## Goal of the exercise
Use the passage on offshore call centers to answer these questions.
1. Which country did the Philippines overtake as the top offshore destination for call centers?
2. According to the Xinhua news service, at what high was the peso trading?
3. What is the name of the company where Anupam Govil is president?

The Philippines in recent years became the top offshore destination for call centers, overtaking former leader India. Recently the Contact Center Association of the Philippines projected revenues from the country’s call centers would hit $14.7 billion by 2016, up from $8.4 billion this year.

There’s a possible snag in the sector’s growth, however, in the growing strength of the country’s peso, which the Xinhua news service reported earlier this month is trading at a four-year high. As currency value rises, call center operators often find they need to increase their pricing.

Fluctuating prices in the Philippines and other countries with long-established call center industries are one reason companies are considering call centers in Latin America, says Anupam Govil, a partner in the global management firm Avasant and president of Avasense, a provider of contract management software.

“Buyers that have outsourced call center work to India and the Philippines will be surprised by the quality of work in Latin America and also by the relatively low cost. Prices are now more stable in Latin America than in India and the Philippines, where they have been rising,” he says.

## Data provided

Task: estimate the harmonic transition-state theory on RPBE//rev-vdW-DF2 result for the reaction Ti(cyclo[CCHCHCHCH])* → Ti* + cyclo[CCHCHCHCH]* on Si-terminated C54-TiSi2(111) precovered with 2.2 Ti(Cp) per nm² (A = 1.82 nm²) (remark: only an estimate, as no saddle converged).
Answer: decadic logarithm of the forward rate coefficient in s⁻¹ at 200 °C -7.4, decadic logarithm of the forward rate coefficient in s⁻¹ at 300 °C -3.8 and decadic logarithm of the forward rate coefficient in s⁻¹ at 400 °C -1.2

Q: What does harmonic transition-state theory on rev-vdW-DF2 give for the decomposition of adsorbed Ta(NH3)I3 to adsorbed Ta(NH3)I2 and adsorbed I on the nitrogen-terminated (10-11) face of ε-TaN (remark: this method missed its lab check on barriers; the saddle has no imaginary mode on a rigid slab)?
A: The decadic logarithm of the forward rate coefficient in s⁻¹ at 200 °C is 11.9, the decadic logarithm of the forward rate coefficient in s⁻¹ at 300 °C is 11.9, the decadic logarithm of the forward rate coefficient in s⁻¹ at 400 °C is 12.0 and the log10 of the reverse rate constant in s⁻¹ at 300 °C, per site at unit coverages is 5.2.

Task: estimate the harmonic transition-state theory on rev-vdW-DF2 result for the surface reaction CH2C(C)C_ads → CH2CC_ads + C_ads over Ru(0001) (remark: this method missed its lab check on barriers).
Answer: decadic logarithm of the forward rate coefficient in s⁻¹ at 200 °C 8.3, decadic logarithm of the forward rate coefficient in s⁻¹ at 300 °C 9.3, decadic logarithm of the forward rate coefficient in s⁻¹ at 400 °C 9.9 and log10 of the reverse rate constant in s⁻¹ at 300 °C, per site at unit coverages 2.7

Q: What does harmonic transition-state theory on RPBE//rev-vdW-DF2 give for the reaction MoO(HCl)NCl3* → MoONCl3* + HCl* on Mo/N-terminated β-Mo2N(001) (remark: only an estimate, as no saddle converged)?
A: The decadic logarithm of the forward rate coefficient in s⁻¹ at 200 °C is 13.0, the decadic logarithm of the forward rate coefficient in s⁻¹ at 300 °C is 13.1 and the decadic logarithm of the forward rate coefficient in s⁻¹ at 400 °C is 13.0.

Task: estimate the harmonic transition-state theory on optB88-vdW//rev-vdW-DF2 result for decomposition of adsorbed CCCCC to adsorbed CCCC and adsorbed atomic carbon on Al-terminated Al3Ta(110) (remark: the same calculation in rev-vdW-DF2 missed its lab check on barriers).
Answer: decadic logarithm of the forward rate coefficient in s⁻¹ at 200 °C -0.3, decadic logarithm of the forward rate coefficient in s⁻¹ at 300 °C 1.9, decadic logarithm of the forward rate coefficient in s⁻¹ at 400 °C 3.5 and log10 of the reverse rate constant in s⁻¹ at 300 °C, per site at unit coverages 8.4

Task: estimate the harmonic transition-state theory on RPBE//rev-vdW-DF2 result for *SiF2CH3 → *SiFCH3 + *F on NiSi2(111) (Si-terminated).
Answer: decadic logarithm of the forward rate coefficient in s⁻¹ at 200 °C 0.8, decadic logarithm of the forward rate coefficient in s⁻¹ at 300 °C 2.8, decadic logarithm of the forward rate coefficient in s⁻¹ at 400 °C 4.2 and log10 of the reverse rate constant in s⁻¹ at 300 °C, per site at unit coverages 5.7

Q: What does harmonic transition-state theory on optB88-vdW//rev-vdW-DF2 give for splitting of CH2OH* into co-products CH2* and OH* on the (111) face of iridium (remark: the same calculation in rev-vdW-DF2 missed its lab check on barriers; further bonds break past the saddle)?
A: The decadic logarithm of the forward rate coefficient in s⁻¹ at 200 °C is 7.9, the decadic logarithm of the forward rate coefficient in s⁻¹ at 300 °C is 9.1, the decadic logarithm of the forward rate coefficient in s⁻¹ at 400 °C is 9.9 and the log10 of the reverse rate constant in s⁻¹ at 300 °C, per site at unit coverages is 9.3.

Task: estimate the harmonic transition-state theory on r2SCAN+rVV10//rev-vdW-DF2 result for the reaction Ir(C2H5)F5* → Ir(C2H4)F5* + H* on Al/Ir-terminated IrAl(110) (remark: the same calculation in rev-vdW-DF2 missed its lab check on barriers; the path may rise further; only an estimate, as no saddle converged; further bonds break past the saddle).
Answer: decadic logarithm of the forward rate coefficient in s⁻¹ at 200 °C 11.1, decadic logarithm of the forward rate coefficient in s⁻¹ at 300 °C 11.1, decadic logarithm of the forward rate coefficient in s⁻¹ at 400 °C 11.1 and log10 of the reverse rate constant in s⁻¹ at 300 °C, per site at unit coverages 5.3

Task: estimate the harmonic transition-state theory on rev-vdW-DF2 result for the reaction BC* → B* + C* on Rh(211) (remark: this method missed its lab check on barriers).
Answer: decadic logarithm of the forward rate coefficient in s⁻¹ at 200 °C 7.6, decadic logarithm of the forward rate coefficient in s⁻¹ at 300 °C 8.6, decadic logarithm of the forward rate coefficient in s⁻¹ at 400 °C 9.2 and log10 of the reverse rate constant in s⁻¹ at 300 °C, per site at unit coverages 1.7

Q: What does harmonic transition-state theory on RPBE//rev-vdW-DF2 give for the reaction COOH* → CO* + OH* on Co(0001) (remark: the saddle is mainly another motion than the bond's breaking)?
A: The decadic logarithm of the forward rate coefficient in s⁻¹ at 200 °C is 10.3, the decadic logarithm of the forward rate coefficient in s⁻¹ at 300 °C is 10.8, the decadic logarithm of the forward rate coefficient in s⁻¹ at 400 °C is 11.2 and the log10 of the reverse rate constant in s⁻¹ at 300 °C, per site at unit coverages is 1.6.

Q: What does harmonic transition-state theory on r2SCAN+rVV10//rev-vdW-DF2 give for PH* → H* + P* on Co/Si-terminated CoSi(100) (remark: the same calculation in rev-vdW-DF2 missed its lab check on barriers; the slab's lower magnetic state isn't used)?
A: The decadic logarithm of the forward rate coefficient in s⁻¹ at 200 °C is 12.9, the decadic logarithm of the forward rate coefficient in s⁻¹ at 300 °C is 12.9, the decadic logarithm of the forward rate coefficient in s⁻¹ at 400 °C is 13.0 and the log10 of the reverse rate constant in s⁻¹ at 300 °C, per site at unit coverages is 12.5.

Q: What does harmonic transition-state theory on rev-vdW-DF2 give for the loss of one F atom from adsorbed AlFI3 to the Al/Rh-terminated RhAl(110) surface, leaving AlI3* and F* (remark: this method missed its lab check on barriers; an adsorbate has partly split; only an estimate, as no saddle converged; further bonds break past the saddle)?
A: The decadic logarithm of the forward rate coefficient in s⁻¹ at 200 °C is -0.7, the decadic logarithm of the forward rate coefficient in s⁻¹ at 300 °C is 1.7 and the decadic logarithm of the forward rate coefficient in s⁻¹ at 400 °C is 3.4.

Q: What does harmonic transition-state theory on rev-vdW-DF2 give for the reaction TiCl* → Ti* + Cl* on Si-terminated TiSi(210) (axes b < c < a) (remark: this method missed its lab check on barriers; the saddle has no imaginary mode on a rigid slab)?
A: The decadic logarithm of the forward rate coefficient in s⁻¹ at 200 °C is 2.1, the decadic logarithm of the forward rate coefficient in s⁻¹ at 300 °C is 4.1 and the decadic logarithm of the forward rate coefficient in s⁻¹ at 400 °C is 5.6.

Task: estimate the harmonic transition-state theory on optB88-vdW//rev-vdW-DF2 result for the reaction Cu(CH3CH(CH2)CH3)* → Cu(CH3C(CH2)CH3)* + H* on Al-terminated θ-CuAl2(001) (remark: the same calculation in rev-vdW-DF2 missed its lab check on barriers; the barrier may be too low, as DFT didn't follow the whole path).
Answer: decadic logarithm of the forward rate coefficient in s⁻¹ at 200 °C 5.8, decadic logarithm of the forward rate coefficient in s⁻¹ at 300 °C 7.1, decadic logarithm of the forward rate coefficient in s⁻¹ at 400 °C 8.0 and log10 of the reverse rate constant in s⁻¹ at 300 °C, per site at unit coverages 7.0

Task: estimate the harmonic transition-state theory on rev-vdW-DF2 result for the reaction CHC* → C2* + H* on Al/Ni-terminated NiAl(110) (remark: this method missed its lab check on barriers).
Answer: decadic logarithm of the forward rate coefficient in s⁻¹ at 200 °C 0.7, decadic logarithm of the forward rate coefficient in s⁻¹ at 300 °C 2.9, decadic logarithm of the forward rate coefficient in s⁻¹ at 400 °C 4.4 and log10 of the reverse rate constant in s⁻¹ at 300 °C, per site at unit coverages 4.6

Q: What does harmonic transition-state theory on RPBE//rev-vdW-DF2 give for the reaction Mo(CH3)Cl4* → MoCl4* + CH3* on Mo(321) (remark: only an estimate, as no saddle converged)?
A: The decadic logarithm of the forward rate coefficient in s⁻¹ at 200 °C is 6.4, the decadic logarithm of the forward rate coefficient in s⁻¹ at 300 °C is 7.5, the decadic logarithm of the forward rate coefficient in s⁻¹ at 400 °C is 8.3 and the log10 of the reverse rate constant in s⁻¹ at 300 °C, per site at unit coverages is -1.7.

Task: estimate the harmonic transition-state theory on optB88-vdW//rev-vdW-DF2 result for the reaction Al(CH3)3F* + TiF3* → Al(CH3)2F* + Ti(CH3)F3* on the Al-terminated Al3Ti(110) surface (remark: the same calculation in rev-vdW-DF2 missed its lab check on barriers).
Answer: log10 of the forward rate constant in site⁻¹ s⁻¹ at 200 °C and unit coverages 10.8, log10 of the forward rate constant in site⁻¹ s⁻¹ at 300 °C and unit coverages 11.1, log10 of the forward rate constant in site⁻¹ s⁻¹ at 400 °C and unit coverages 11.3 and log10 of the reverse rate constant in s⁻¹ at 300 °C, per site at unit coverages 4.5

Q: What does harmonic transition-state theory on rev-vdW-DF2 give for NH2NH* → NHNH* + H* on Cu(111) (remark: this method missed its lab check on barriers)?
A: The decadic logarithm of the forward rate coefficient in s⁻¹ at 200 °C is 0.0, the decadic logarithm of the forward rate coefficient in s⁻¹ at 300 °C is 2.4, the decadic logarithm of the forward rate coefficient in s⁻¹ at 400 °C is 4.2 and the log10 of the reverse rate constant in s⁻¹ at 300 °C, per site at unit coverages is 6.7.

Q: What does harmonic transition-state theory on RPBE//rev-vdW-DF2 give for the reaction Ti(N(CH3)2)2Cl* + AlH3Cl* → TiH(N(CH3)2)2Cl* + AlH2Cl* on Al-terminated γ-TiAl(110) (remark: a bond is so stretched that an adsorbate may be little more than its pieces)?
A: The log10 of the forward rate constant in site⁻¹ s⁻¹ at 200 °C and unit coverages is 9.1, the log10 of the forward rate constant in site⁻¹ s⁻¹ at 300 °C and unit coverages is 9.8, the log10 of the forward rate constant in site⁻¹ s⁻¹ at 400 °C and unit coverages is 10.3 and the log10 of the reverse rate constant in s⁻¹ at 300 °C, per site at unit coverages is 9.6.

Q: What does harmonic transition-state theory on optB88-vdW//rev-vdW-DF2 give for dissociation of cyclic CH(SiI3)CHCHCHCH* into (Cp)* + SiI3* on Si-terminated CoSi2(111) (remark: the same calculation in rev-vdW-DF2 missed its lab check on barriers)?
A: The decadic logarithm of the forward rate coefficient in s⁻¹ at 200 °C is 3.1, the decadic logarithm of the forward rate coefficient in s⁻¹ at 300 °C is 5.1, the decadic logarithm of the forward rate coefficient in s⁻¹ at 400 °C is 6.5, the log10 of the reverse rate constant in s⁻¹ at 300 °C, per site at unit coverages is -0.8 and the common logarithm of the reaction probability per molecule striking the surface from the gas at 300 °C is -4.5.

Q: What does harmonic transition-state theory on RPBE//rev-vdW-DF2 give for the reaction Hacac* → acac* + H* on Si-terminated IrSi(011) (axes b < a < c) (Hacac: acetylacetone (enol), acac: acetylacetonate)?
A: The decadic logarithm of the forward rate coefficient in s⁻¹ at 200 °C is 10.9, the decadic logarithm of the forward rate coefficient in s⁻¹ at 300 °C is 11.2, the decadic logarithm of the forward rate coefficient in s⁻¹ at 400 °C is 11.5, the log10 of the reverse rate constant in s⁻¹ at 300 °C, per site at unit coverages is 9.8 and the common logarithm of the reaction probability per molecule striking the surface from the gas at 300 °C is -5.9.

Q: What does harmonic transition-state theory on rev-vdW-DF2 give for the elementary step CH3CHCH* → CH2CHCH* + H* on the Si-terminated (011) surface of MnP-type RhSi (axes b < a < c) (remark: this method missed its lab check on barriers)?
A: The decadic logarithm of the forward rate coefficient in s⁻¹ at 200 °C is 3.4, the decadic logarithm of the forward rate coefficient in s⁻¹ at 300 °C is 4.9, the decadic logarithm of the forward rate coefficient in s⁻¹ at 400 °C is 5.9 and the log10 of the reverse rate constant in s⁻¹ at 300 °C, per site at unit coverages is 4.8.

Task: estimate the harmonic transition-state theory on RPBE//rev-vdW-DF2 result for the reaction Ti(N(CH3)2)* + H* → Ti* + HN(CH3)2* on N/Ti-terminated TiN(100) (remark: the saddle is only one stage's, and another may be higher; DFT didn't follow the whole path).
Answer: log10 of the forward rate constant in site⁻¹ s⁻¹ at 200 °C and unit coverages 2.7, log10 of the forward rate constant in site⁻¹ s⁻¹ at 300 °C and unit coverages 4.7, log10 of the forward rate constant in site⁻¹ s⁻¹ at 400 °C and unit coverages 6.1 and log10 of the reverse rate constant in s⁻¹ at 300 °C, per site at unit coverages 11.5

Q: What does harmonic transition-state theory on r2SCAN+rVV10//rev-vdW-DF2 give for SiHOC(CH3)(CHC(CH3)(O))* → SiOC(CH3)(CHC(CH3)(O))* + H* on Ni/Si-terminated NiSi(111) (remark: the same calculation in rev-vdW-DF2 missed its lab check on barriers; the saddle has no imaginary mode on a rigid slab; the saddle is mainly another motion than the bond's breaking)?
A: The decadic logarithm of the forward rate coefficient in s⁻¹ at 200 °C is 7.9, the decadic logarithm of the forward rate coefficient in s⁻¹ at 300 °C is 8.6 and the decadic logarithm of the forward rate coefficient in s⁻¹ at 400 °C is 9.1.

## Solved problem
1. India
2. A four-year high
3. Avasense